Getting on top of your finances, balancing your books, and squeezing out higher profit figures are key elements that successful businesses possess. Indeed, without a core focus on the cash coming in and going out of your company, you’ll be left in the dark regarding how you can improve upon your current business model, pricing, and service. In this short article, you’ll learn how to better manage your business’s finances, enabling you to focus back on reducing your overheads, boosting your sales, and generating higher profits for your business.
Hire a CFO
Having expertise by your side can help you when it comes to managing your finances. If you can hire a Chief Financial Officer to work with your company’s financial data, you’ll be able to delegate much of the work, and the thinking, to a professional who knows exactly what patterns to look out for in your balance sheets. Hiring a high-grade CFO can be difficult, as these skills, and the experience necessary to help your company, are in short supply. As such, you may find you have more luck in poaching another company’s CFO to help you with your own finances.
Accounting Software
When it comes to the pure numbers inside your business account, you should be running these through any one of the hundreds of accounting apps and websites available for your business. Some of these programs are free; others, with more features, cost a little in monthly subscription fees. In either case, here you’ll have a simple run-down of your financial figures, which you and your management team will be able to consult instantly if you have financial queries or concerns. With the numbers run automatically, synced to your accounts, this can save you hundreds of hours a year in accounting labor.
Understanding Your Stock
Remember that the amount of money in your company account is only one reflection of the cash you’ve made over the course of your business’s lifespan. The other part of your investments – or a significant amount of the money you’ve spent – is tied up in stock.
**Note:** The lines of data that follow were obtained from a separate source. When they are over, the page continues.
## YbFeNiGe2 (I-4m2)
DFT-r2SCAN results
mean Bader charge on ytterbium atoms: 1.46 e
mean Bader charge on iron atoms: 0.19 e
mean Bader charge on nickel atoms: -0.33 e
mean Bader charge on germanium atoms: -0.66 e

## Ca2NiSn2 (Pmmn)
DFT-r2SCAN results
mean Bader charge on calcium atoms: 1.36 e
mean Bader charge on nickel atoms: -0.73 e
mean Bader charge on tin atoms: -0.99 e

## Fr2BeTe2 (Ibam)
r2SCAN+rVV10 results
mean Bader charge on francium atoms: 0.75 e
mean Bader charge on beryllium atoms: 1.52 e
mean Bader charge on tellurium atoms: -1.51 e

## miguelromeroite (Mn5(HAsO4)2(AsO4)2·4H2O)
r2SCAN+U results
mean Bader charge on manganese atoms: 1.60 e
mean Bader charge on hydrogen atoms: 0.64 e
mean Bader charge on arsenic atoms: 2.83 e
mean Bader charge on oxygen atoms: -1.29 e

## ScPdPtGa (F-43m)
DFT-r2SCAN results
mean Bader charge on scandium atoms: 1.66 e
mean Bader charge on palladium atoms: -0.71 e
mean Bader charge on platinum atoms: -1.38 e
mean Bader charge on gallium atoms: 0.42 e

## Sr2Zn2Sn (C2/m)
DFT-r2SCAN results
mean Bader charge on strontium atoms: 1.30 e
mean Bader charge on zinc atoms: -0.71 e
mean Bader charge on tin atoms: -1.20 e

## Rh5Ir2Pt5 (C2/m)
DFT-r2SCAN results
mean Bader charge on rhodium atoms: 0.17 e
mean Bader charge on iridium atoms: 0.04 e
mean Bader charge on platinum atoms: -0.18 e

## ordered Zr0.5Ti0.5Nb7 (Cmmm)
DFT-r2SCAN results
mean Bader charge on zirconium atoms: 0.76 e
mean Bader charge on titanium atoms: 0.89 e
mean Bader charge on niobium atoms: -0.12 e

## ordered Mg2IrSn0.5Ge0.5 (P-6m2)
DFT-r2SCAN results
mean Bader charge on magnesium atoms: 1.55 e
mean Bader charge on iridium atoms: -2.94 e
mean Bader charge on tin atoms: -0.02 e
mean Bader charge on germanium atoms: -0.31 e

## Cs2USe3 (C2/m)
r2SCAN+rVV10 results
mean Bader charge on cesium atoms: 0.77 e
mean Bader charge on uranium atoms: 2.01 e
mean Bader charge on selenium atoms: -1.18 e

## MoRu5Ga4 (P4/mmm)
DFT-r2SCAN results
mean Bader charge on molybdenum atoms: 0.77 e
mean Bader charge on ruthenium atoms: -0.59 e
mean Bader charge on gallium atoms: 0.55 e

## Y5AuAl4 (P4/mmm)
DFT-r2SCAN results
mean Bader charge on yttrium atoms: 1.44 e
mean Bader charge on gold atoms: -1.81 e
mean Bader charge on aluminum atoms: -1.34 e

## LaY2ScTe4 (P2/m)
r2SCAN+rVV10 results
mean Bader charge on lanthanum atoms: 1.44 e
mean Bader charge on yttrium atoms: 1.64 e
mean Bader charge on scandium atoms: 1.50 e
mean Bader charge on tellurium atoms: -1.56 e

## Mg2Al (Cmcm)
DFT-r2SCAN results
mean Bader charge on aluminum atoms: -1.57 e

## Pt2AuIn (P4/mmm)
DFT-r2SCAN results
mean Bader charge on platinum atoms: -0.44 e
mean Bader charge on gold atoms: -0.22 e
mean Bader charge on indium atoms: 1.10 e

## Ba3Rh2Ga9 (Immm)
DFT-r2SCAN results
mean Bader charge on barium atoms: 1.20 e
mean Bader charge on rhodium atoms: -0.91 e
mean Bader charge on gallium atoms: -0.20 e

## Y2Pt3InSi4 (P-4m2)
DFT-r2SCAN results
mean Bader charge on yttrium atoms: 1.78 e
mean Bader charge on platinum atoms: -2.07 e
mean Bader charge on indium atoms: 0.37 e
mean Bader charge on silicon atoms: 0.57 e

## ordered ZrPdAgIn0.5Al0.5 (P-4m2)
DFT-r2SCAN results
mean Bader charge on zirconium atoms: 1.62 e
mean Bader charge on palladium atoms: -1.36 e
mean Bader charge on silver atoms: -0.82 e
mean Bader charge on indium atoms: 0.09 e
mean Bader charge on aluminum atoms: 1.02 e

## Mn3Fe (Cmmm)
DFT-r2SCAN results
mean Bader charge on manganese atoms: 0.09 e
mean Bader charge on iron atoms: -0.27 e

## Ba11Os4O24 (I4_1/a)
DFT-r2SCAN results
mean Bader charge on barium atoms: 1.60 e
mean Bader charge on osmium atoms: 2.63 e
mean Bader charge on oxygen atoms: -1.17 e

## CaIrZnGa (Amm2)
DFT-r2SCAN results
mean Bader charge on calcium atoms: 1.39 e
mean Bader charge on iridium atoms: -1.54 e
mean Bader charge on zinc atoms: 0.03 e
mean Bader charge on gallium atoms: 0.11 e

## RbCaZrF7 (Cmcm)
DFT-r2SCAN results
mean Bader charge on rubidium atoms: 0.93 e
mean Bader charge on calcium atoms: 1.70 e
mean Bader charge on zirconium atoms: 2.89 e
mean Bader charge on fluorine atoms: -0.79 e

## CsLiCdBr4 (P21/m)
r2SCAN+rVV10 results
mean Bader charge on cesium atoms: 0.86 e
mean Bader charge on lithium atoms: 0.89 e
mean Bader charge on cadmium atoms: 1.03 e
mean Bader charge on bromine atoms: -0.69 e

## Ba7PdAu4 (Cm)
DFT-r2SCAN results
mean Bader charge on barium atoms: 1.11 e
mean Bader charge on palladium atoms: -1.59 e
mean Bader charge on gold atoms: -1.54 e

Simulation summary

ordered In0.25Ga0.75Se in P63mc, no. 186 was studied in derived from AMSET without the carriers' screening of phonons (r2SCAN's bands fitted to HSE06's, with spin-orbit coupling), and from the phonons' Boltzmann equation (r2SCAN+rVV10), where its peak n-type ZT at 900 K with the lattice thermal conductivity scaled from 300 K equals 0.2312. MnPt2Se6 in C2/m was studied in hybrid DFT (HSE06), where its calculated minimum direct band gap equals 0.70 eV and its calculated band gap including spin-orbit coupling equals 0.62 eV. Ag2TeO3 in P21/c, no. 14 was studied in G0W0 with the Bethe-Salpeter equation (from r2SCAN), where its energy of the lowest-lying direct excitonic state at the G₀W₀+BSE level equals 2.96 eV and its calculated binding energy of the exciton associated with the optical gap equals 0.34 eV. Within PET-MAD, anharmonic (SCPH), on a structure that the potential relaxed and DFT didn't, YGa3B4O12 in R32, no. 155 (temperature: 300) is found to have a lowest static mode wavenumber in the superlattice at 300 K from SCPH using a machine-learned force field of 50 cm⁻¹, a static-limit frequency of the lowest-lying mode that doubles the unit cell, from SCPH at 300 K with a machine-learned force field of 59 cm⁻¹, a lowest static optical phonon frequency at Γ, if that mode is polar (SCPH, ML potential, 300 K) of 50 cm⁻¹, an anharmonicity score σ^A with quantum zero-point fluctuations at 300 K from SCPH using an MLIP of 0.22, a vibrational free energy at 300 K from SCPH with a machine-learned potential of 80.6 meV/atom and a lowest temperature of dynamical stability from SCPH with an MLIP of 0.0 K. ZrTa2N in P4/nmm, no. 129 was studied in r2SCAN, for the best-conducting or the mean polarisation (remark: above a zero of ε1 at 2.24 eV that is too damped to count), where its lowest plasmon energy ħω_p (highest-conductivity or averaged polarization) equals 20.27 eV. RbBS2 in R-3c was studied in DFT (r2SCAN), where its crystal density equals 2.41 g/cc, its formation energy with respect to competing phases equals -43 meV/atom and its crystal binding energy relative to isolated atoms equals 4.24 eV/atom. Within DFT (r2SCAN), NdCuSn in P63mc, no. 186 is found to have a mean atomic volume of 23 Å3/atom. Within the bands' velocities (r2SCAN, with PBEsol's spin-orbit correction), Ta2V3Ge in P63/mmc, no. 194 is found to have an intraband plasma energy at the r2SCAN level of 2.92 eV. wurtzite MgSe in P63mc (gap: HSE06) was studied in the Bethe-Salpeter equation (on r2SCAN's bands, from HSE06's gap), where its excitation energy of the lowest bright exciton (using the HSE06 band gap) equals 3.50 eV. Within r2SCAN+U, olivine-type LiCoAsO4 is found to have a crystal density of 4.45 g/cc and a formation energy with respect to competing phases of 6 meV/atom. Within DFT (r2SCAN), NpCo2Ge2 in I4/mmm is found to have a formation energy from the elements of -0.4 eV/atom. Ca3GeO in Pnma, no. 62 was studied in DFT (r2SCAN), where its κ_L along a at 300 K (BTE, r2SCAN) equals 2.91 W/(m K), its phonon thermal conductivity along b at 300 K from r²SCAN Boltzmann transport calculations equals 2.66 W/(m K), its r2SCAN BTE lattice thermal conductivity along c at 300 K equals 2.98 W/(m K), its mean free path above which phonons carry half of the heat at 300 K (Boltzmann transport, r²SCAN) equals 3.5 nm, its κ_L (avg., isotopically pure, 300 K, r2SCAN-BTE) equals 2.91 W/(m K) and its 4-phonon to total scattering rate ratio for heat-carrying modes (phonon BTE, r2SCAN, 300 K) equals 15.2 %. BiRuTe in P21/c, no. 14 was studied in r2SCAN+rVV10 (remark: without LO-TO splitting), where its maximum zone-center phonon frequency (no LO-TO splitting) equals 250 cm⁻¹. RbPO2F2 in Pnma was studied in DFT (PBEsol), where its crystal density equals 2.96 g/cc and its formation energy with respect to competing phases equals 9 meV/atom. CaHfN2 in R-3m, no. 166 was studied in DFT (r2SCAN), where its crystal density equals 7.88 g/cc, its formation energy with respect to competing phases equals -183 meV/atom and its crystal binding energy relative to isolated atoms equals 6.32 eV/atom. Within DFT (r2SCAN), Ni3InSn2 in P6/mmm, no. 191 is found to have a mean atomic volume of 17 Å3/atom. RbTl3O5 in Pnma, no. 62 was studied in r2SCANh, where its formation energy from the elements equals -0.9 eV/atom. Within DFT (r2SCAN), Hf2Ti2C3 in R-3m, no. 166 (remark: the magnetic order is undecided) is found to have a highest magnetic moment on any atom of 0.06 μ_B, a magnetisation μ_0M of 0.03 T, an absolute value of the spin polarization at E_F of 34 % and an E(lowest non-FM order) − E(FM) of 1 meV per magnetic atom. Within Boltzmann transport with scattering in proportion to the density of states (r2SCAN's bands fitted to HSE06's, with spin-orbit coupling), Bi3ScSe6 in P21/m, no. 11 (temperature: 300, bands: hse06, doping: 19) is found to have a Seebeck coefficient α at 300 K for 10¹⁹ cm⁻³ electron doping with relaxation time τ ∝ 1/DOS of -173 μV K⁻¹ and a S (p = 10¹⁹ cm⁻³, T = 300 K, 1/τ ∝ DOS) of 237 μV K⁻¹. Within Boltzmann equation in r2SCAN+U, with Se's mass set to 127.6, PbCr2SeO8 in Cmmm, no. 65 (temperature: 300, mass of: Se, mass: 127.6) (remark: without scattering by spins) is found to have a Tr(κ_ph)/3 at T = 300 K from the phonon Boltzmann equation at the r2SCAN+U level, with one atomic species assigned a different mass of 15.59 W/(m K), a lattice thermal conductivity along the most conductive direction at 300 K from the Boltzmann transport equation (r2SCAN+U, atomic mass of one element changed) of 18.62 W/(m K), a smallest principal value of the lattice thermal conductivity tensor at 300 K from the Boltzmann transport equation with r²SCAN+U and a modified mass for one element of 12.45 W/(m K), a lattice thermal conductivity anisotropy ratio κ_max/κ_min at 300 K (BTE, r2SCAN+U, one element's mass changed) of 1.50, an average isotopically pure lattice thermal conductivity at 300 K (BTE, r2SCAN+U, atomic mass of one element modified) of 15.77 W/(m K) and an a-axis phonon thermal conductivity κ_ph at T = 300 K (Boltzmann transport, r2SCAN with Hubbard U, one element's mass artificially changed) of 15.69 W/(m K). ScAgAl2 in P4/mmm was studied in DFT (r2SCAN), where its room-temperature resistivity equals 10 micro-ohm cm. Within DFT (r2SCAN), NaSbS2 in C2/m is found to have an ion-clamped dielectric constant of 17.01. Within DFT (r2SCAN), La2ZnO2 in I4/mmm, no. 139 is found to have a room-temperature resistivity of 65 micro-ohm cm. MgAu2 in Cmcm was studied in r2SCAN+rVV10, where its crystal density equals 13.52 g/cc, its formation energy with respect to competing phases equals 4 meV/atom, its crystal binding energy relative to isolated atoms equals 3.60 eV/atom and its DOS at E_F equals 0.25 per eV per atom.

These capital investments, all of which you can expect to shift on for a profit at a later date, need to be added and considered in your overall financial performance review. You can use an inventory management software to help you determine the amount of stock you have in your warehouse – and its value when sold.
Reducing Overheads
One of the main difficulties in driving ever-higher profits is in taking down the costs through which you and your business operate. You may be focused on making as many sales as possible, but these will mean little if you’re paying off a portion of your profits towards other businesses, third parties, and outsourced agencies that are charging for promoting your products. Take a step back and consider what you can do to cut all but the essential running costs of your business. From there, you can make long-term strategic investments that matter, all while running a tight budget across the financial year.
There you have it: some key tips to help you better manage your business finances.